Search the records below for the string "area", and report each line that contains it.

──────────

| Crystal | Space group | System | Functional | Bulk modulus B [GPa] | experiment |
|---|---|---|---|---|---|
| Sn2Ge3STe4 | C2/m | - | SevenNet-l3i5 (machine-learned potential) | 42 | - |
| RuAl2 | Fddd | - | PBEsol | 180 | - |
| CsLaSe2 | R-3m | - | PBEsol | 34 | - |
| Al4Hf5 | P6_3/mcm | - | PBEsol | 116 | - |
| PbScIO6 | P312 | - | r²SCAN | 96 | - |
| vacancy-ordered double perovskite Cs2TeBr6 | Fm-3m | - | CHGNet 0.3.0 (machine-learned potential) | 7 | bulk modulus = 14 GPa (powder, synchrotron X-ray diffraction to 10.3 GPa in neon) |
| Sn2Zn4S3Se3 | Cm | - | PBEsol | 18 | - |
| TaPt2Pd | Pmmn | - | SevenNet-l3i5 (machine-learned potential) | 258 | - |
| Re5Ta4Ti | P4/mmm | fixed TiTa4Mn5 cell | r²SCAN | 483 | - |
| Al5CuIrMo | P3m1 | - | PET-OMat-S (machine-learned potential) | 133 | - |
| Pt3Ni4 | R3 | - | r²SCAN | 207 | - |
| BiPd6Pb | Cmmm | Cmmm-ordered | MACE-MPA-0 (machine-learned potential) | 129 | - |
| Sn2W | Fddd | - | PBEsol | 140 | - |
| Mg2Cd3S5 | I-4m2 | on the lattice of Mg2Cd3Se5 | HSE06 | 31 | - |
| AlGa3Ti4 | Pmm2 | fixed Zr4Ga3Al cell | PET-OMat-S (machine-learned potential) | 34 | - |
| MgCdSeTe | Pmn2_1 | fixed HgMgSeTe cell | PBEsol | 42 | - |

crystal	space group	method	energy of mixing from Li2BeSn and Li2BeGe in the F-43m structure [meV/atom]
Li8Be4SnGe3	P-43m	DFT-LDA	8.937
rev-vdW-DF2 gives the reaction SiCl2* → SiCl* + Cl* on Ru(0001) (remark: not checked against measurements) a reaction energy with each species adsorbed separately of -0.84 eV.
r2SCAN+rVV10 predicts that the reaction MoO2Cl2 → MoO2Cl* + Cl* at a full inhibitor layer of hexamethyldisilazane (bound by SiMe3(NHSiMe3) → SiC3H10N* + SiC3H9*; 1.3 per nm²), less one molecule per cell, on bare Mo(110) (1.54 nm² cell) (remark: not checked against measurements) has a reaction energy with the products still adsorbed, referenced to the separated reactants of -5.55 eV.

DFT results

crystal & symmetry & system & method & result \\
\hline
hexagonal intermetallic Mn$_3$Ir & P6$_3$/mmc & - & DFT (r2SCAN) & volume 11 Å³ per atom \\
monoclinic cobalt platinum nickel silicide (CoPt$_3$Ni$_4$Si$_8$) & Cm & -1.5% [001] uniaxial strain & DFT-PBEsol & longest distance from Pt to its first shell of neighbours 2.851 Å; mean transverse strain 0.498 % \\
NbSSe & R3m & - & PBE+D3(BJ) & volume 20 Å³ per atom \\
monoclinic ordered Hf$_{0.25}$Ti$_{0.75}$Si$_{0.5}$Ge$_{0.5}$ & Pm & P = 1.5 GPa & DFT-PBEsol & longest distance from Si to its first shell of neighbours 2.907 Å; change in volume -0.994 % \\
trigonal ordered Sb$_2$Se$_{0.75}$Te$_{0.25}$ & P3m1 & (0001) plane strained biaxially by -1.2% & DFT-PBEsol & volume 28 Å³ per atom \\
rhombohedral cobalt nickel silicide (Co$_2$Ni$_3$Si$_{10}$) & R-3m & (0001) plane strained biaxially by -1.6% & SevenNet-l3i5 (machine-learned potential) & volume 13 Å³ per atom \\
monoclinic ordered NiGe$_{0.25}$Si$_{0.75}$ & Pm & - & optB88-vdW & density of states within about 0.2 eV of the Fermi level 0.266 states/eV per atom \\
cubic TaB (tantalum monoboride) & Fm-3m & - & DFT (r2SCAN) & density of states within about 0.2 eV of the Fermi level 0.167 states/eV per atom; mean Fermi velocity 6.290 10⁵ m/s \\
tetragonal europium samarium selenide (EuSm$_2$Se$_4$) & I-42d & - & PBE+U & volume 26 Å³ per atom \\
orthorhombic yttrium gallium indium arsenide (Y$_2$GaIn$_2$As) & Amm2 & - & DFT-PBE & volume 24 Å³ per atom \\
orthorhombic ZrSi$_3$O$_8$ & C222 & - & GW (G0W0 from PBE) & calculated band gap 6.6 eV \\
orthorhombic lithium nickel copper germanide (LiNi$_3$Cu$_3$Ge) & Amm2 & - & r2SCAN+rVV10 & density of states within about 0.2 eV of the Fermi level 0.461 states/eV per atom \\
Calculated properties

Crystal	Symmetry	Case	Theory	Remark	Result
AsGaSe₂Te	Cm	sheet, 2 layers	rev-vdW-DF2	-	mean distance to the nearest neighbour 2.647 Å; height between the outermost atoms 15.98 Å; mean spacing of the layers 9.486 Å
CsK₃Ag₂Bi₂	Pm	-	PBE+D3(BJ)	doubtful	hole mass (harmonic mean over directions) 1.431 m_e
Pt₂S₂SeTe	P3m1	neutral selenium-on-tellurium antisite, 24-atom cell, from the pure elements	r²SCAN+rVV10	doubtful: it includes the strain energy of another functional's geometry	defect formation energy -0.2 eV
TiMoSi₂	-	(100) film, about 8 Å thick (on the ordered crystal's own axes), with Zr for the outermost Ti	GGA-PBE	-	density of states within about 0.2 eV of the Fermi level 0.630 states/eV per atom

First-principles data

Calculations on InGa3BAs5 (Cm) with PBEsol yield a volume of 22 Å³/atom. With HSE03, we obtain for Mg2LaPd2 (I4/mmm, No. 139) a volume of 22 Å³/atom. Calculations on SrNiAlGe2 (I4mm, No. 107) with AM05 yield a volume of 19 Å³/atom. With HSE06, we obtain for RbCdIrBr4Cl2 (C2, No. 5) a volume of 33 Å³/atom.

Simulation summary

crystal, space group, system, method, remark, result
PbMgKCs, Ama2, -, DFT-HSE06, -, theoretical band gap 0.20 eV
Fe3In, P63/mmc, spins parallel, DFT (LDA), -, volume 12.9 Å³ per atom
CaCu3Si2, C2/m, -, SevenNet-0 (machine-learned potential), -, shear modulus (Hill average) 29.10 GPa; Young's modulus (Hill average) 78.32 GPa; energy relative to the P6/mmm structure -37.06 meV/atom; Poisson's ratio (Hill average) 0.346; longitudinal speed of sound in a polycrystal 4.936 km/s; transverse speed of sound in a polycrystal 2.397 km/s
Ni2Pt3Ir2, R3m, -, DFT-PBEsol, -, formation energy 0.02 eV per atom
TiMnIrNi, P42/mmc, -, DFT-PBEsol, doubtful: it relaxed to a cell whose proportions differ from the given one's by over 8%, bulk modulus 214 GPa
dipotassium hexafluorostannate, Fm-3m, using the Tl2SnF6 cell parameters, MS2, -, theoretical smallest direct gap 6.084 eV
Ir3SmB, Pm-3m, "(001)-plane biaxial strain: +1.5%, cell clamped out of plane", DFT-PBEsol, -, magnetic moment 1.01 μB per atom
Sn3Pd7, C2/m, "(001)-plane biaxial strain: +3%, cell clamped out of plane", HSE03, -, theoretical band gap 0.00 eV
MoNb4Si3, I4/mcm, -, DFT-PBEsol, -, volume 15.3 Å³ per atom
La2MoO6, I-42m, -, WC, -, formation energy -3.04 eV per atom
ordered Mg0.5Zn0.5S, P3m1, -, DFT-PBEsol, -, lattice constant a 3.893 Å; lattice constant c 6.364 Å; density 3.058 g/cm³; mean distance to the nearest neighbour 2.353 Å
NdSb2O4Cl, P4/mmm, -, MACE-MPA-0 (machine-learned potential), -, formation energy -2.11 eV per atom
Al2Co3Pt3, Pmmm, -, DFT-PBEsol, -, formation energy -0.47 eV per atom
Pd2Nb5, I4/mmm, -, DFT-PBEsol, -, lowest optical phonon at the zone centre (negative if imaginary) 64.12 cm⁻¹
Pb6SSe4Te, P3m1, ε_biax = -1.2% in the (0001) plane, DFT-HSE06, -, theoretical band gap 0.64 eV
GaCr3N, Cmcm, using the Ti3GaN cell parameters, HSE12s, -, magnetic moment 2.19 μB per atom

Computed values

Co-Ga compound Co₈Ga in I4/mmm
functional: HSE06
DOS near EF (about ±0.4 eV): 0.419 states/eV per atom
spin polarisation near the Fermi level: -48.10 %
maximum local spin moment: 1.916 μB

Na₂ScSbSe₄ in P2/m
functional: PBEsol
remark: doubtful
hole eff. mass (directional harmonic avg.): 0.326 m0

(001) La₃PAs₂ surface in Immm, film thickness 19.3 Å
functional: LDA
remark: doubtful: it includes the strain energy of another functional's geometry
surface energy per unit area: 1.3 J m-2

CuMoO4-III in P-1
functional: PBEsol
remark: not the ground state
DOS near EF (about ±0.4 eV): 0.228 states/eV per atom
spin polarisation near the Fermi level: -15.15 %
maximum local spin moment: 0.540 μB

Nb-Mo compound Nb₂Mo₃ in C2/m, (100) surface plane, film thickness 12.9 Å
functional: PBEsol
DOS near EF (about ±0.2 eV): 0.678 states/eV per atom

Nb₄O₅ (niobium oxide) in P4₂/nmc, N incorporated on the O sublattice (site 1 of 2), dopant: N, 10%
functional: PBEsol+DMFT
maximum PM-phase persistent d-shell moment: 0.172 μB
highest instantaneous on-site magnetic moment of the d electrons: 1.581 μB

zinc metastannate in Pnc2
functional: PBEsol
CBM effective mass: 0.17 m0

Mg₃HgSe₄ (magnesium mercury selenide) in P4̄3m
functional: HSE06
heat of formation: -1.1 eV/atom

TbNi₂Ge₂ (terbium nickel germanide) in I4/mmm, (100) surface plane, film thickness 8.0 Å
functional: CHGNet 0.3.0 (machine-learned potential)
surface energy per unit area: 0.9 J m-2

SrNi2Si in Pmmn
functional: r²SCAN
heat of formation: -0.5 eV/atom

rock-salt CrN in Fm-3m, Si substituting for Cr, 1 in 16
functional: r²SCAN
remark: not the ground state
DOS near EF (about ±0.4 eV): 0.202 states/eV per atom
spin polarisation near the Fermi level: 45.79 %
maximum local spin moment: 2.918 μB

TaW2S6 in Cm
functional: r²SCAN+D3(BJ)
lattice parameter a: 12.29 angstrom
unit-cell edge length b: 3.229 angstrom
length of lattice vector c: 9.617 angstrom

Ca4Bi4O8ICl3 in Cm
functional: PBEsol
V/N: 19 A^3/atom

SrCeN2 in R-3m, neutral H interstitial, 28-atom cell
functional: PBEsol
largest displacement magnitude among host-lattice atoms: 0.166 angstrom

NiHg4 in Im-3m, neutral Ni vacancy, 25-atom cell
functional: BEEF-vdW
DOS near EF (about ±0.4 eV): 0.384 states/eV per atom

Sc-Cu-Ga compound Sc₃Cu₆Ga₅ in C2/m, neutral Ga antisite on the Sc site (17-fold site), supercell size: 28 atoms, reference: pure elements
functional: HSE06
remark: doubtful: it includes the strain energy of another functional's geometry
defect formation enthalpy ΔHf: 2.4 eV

──────────

_TASK ANSWER:_
surface energy per unit area: 1.3 J m-2
surface energy per unit area: 0.9 J m-2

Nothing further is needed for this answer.